Decide whether each statement below agrees with the excerpt on birth month and school attainment. Answer yes or no for each, and quote the words from the excerpt that decide it.
1. The gap between autumn-born and summer-born pupils disappears by A level.
2. Coming from a disadvantaged background affects attainment more than month of birth does.
3. The differences between autumn-born and summer-born pupils first appear in secondary school.

* [Excerpt]
◇ ◇ ◇

For decades, research has found large differences in test scores between autumn-born and summer-born pupils in attainment at school (1).

The differences are evident at the earliest ages and remain (though are smaller) at GCSE and A level, and in further and higher education too (2).

The artificial advantage given to autumn-born pupils in tests of educational attainment can have an impact on their wellbeing at school, and matters for pupils’ later outcomes.

There are, of course, other characteristics which affect attainment – in particular, coming from a disadvantaged background (which has a much larger effect on attainment than month of birth), having an SEN, and gender. However, many consider the lottery of birth date to be particularly unfair, and one which has not been properly addressed in our education system.

◇ ◇ ◇

* [Collected data]
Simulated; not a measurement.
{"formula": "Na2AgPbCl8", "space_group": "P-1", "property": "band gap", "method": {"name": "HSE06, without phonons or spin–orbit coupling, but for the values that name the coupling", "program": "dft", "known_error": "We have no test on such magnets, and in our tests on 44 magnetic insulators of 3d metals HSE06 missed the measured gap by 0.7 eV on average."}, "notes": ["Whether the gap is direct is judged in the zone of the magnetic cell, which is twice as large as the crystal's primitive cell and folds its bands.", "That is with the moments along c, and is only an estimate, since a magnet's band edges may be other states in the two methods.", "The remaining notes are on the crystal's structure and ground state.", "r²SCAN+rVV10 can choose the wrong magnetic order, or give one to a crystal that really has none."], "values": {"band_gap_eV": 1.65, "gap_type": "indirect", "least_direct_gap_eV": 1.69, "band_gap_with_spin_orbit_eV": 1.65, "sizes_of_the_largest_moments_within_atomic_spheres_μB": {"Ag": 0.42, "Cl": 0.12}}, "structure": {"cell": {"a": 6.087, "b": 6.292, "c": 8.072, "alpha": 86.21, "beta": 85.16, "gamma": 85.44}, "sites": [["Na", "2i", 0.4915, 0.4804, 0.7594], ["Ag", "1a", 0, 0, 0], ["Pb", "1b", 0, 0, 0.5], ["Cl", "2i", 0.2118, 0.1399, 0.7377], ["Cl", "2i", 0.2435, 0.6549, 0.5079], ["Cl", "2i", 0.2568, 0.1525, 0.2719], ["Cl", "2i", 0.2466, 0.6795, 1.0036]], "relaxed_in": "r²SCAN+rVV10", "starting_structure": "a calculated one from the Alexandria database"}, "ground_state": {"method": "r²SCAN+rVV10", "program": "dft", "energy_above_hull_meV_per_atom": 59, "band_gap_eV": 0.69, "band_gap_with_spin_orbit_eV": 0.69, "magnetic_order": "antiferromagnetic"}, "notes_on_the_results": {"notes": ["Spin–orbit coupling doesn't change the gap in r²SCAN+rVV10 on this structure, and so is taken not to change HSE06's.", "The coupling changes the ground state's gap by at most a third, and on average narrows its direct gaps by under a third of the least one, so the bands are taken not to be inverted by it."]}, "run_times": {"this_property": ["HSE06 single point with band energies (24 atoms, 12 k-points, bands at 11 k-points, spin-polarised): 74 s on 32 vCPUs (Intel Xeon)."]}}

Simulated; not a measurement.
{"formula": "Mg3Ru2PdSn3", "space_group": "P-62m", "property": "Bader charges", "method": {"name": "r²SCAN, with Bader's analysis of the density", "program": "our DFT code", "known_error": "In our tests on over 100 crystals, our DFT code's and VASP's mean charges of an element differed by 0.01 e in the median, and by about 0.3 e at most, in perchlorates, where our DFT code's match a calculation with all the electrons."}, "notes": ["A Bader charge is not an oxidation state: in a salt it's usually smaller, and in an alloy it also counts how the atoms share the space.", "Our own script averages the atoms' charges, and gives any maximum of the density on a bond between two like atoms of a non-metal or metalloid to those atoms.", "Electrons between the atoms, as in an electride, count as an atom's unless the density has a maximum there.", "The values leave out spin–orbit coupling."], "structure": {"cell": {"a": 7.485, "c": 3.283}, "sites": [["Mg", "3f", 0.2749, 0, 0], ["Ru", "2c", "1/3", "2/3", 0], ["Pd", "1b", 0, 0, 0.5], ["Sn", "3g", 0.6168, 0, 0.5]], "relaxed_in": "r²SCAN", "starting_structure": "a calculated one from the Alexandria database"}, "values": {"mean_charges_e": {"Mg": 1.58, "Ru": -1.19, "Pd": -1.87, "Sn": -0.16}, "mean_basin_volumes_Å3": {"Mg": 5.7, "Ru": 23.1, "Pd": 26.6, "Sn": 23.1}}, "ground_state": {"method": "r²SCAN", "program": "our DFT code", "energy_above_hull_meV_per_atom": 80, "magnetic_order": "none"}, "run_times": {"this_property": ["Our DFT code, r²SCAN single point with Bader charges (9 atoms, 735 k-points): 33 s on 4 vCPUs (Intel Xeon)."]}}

◇ ◇ ◇

* [Response area]
1. No: "remain (though are smaller) at GCSE and A level"
2. Yes: "which has a much larger effect on attainment than month of birth"
3. No: "The differences are evident at the earliest ages"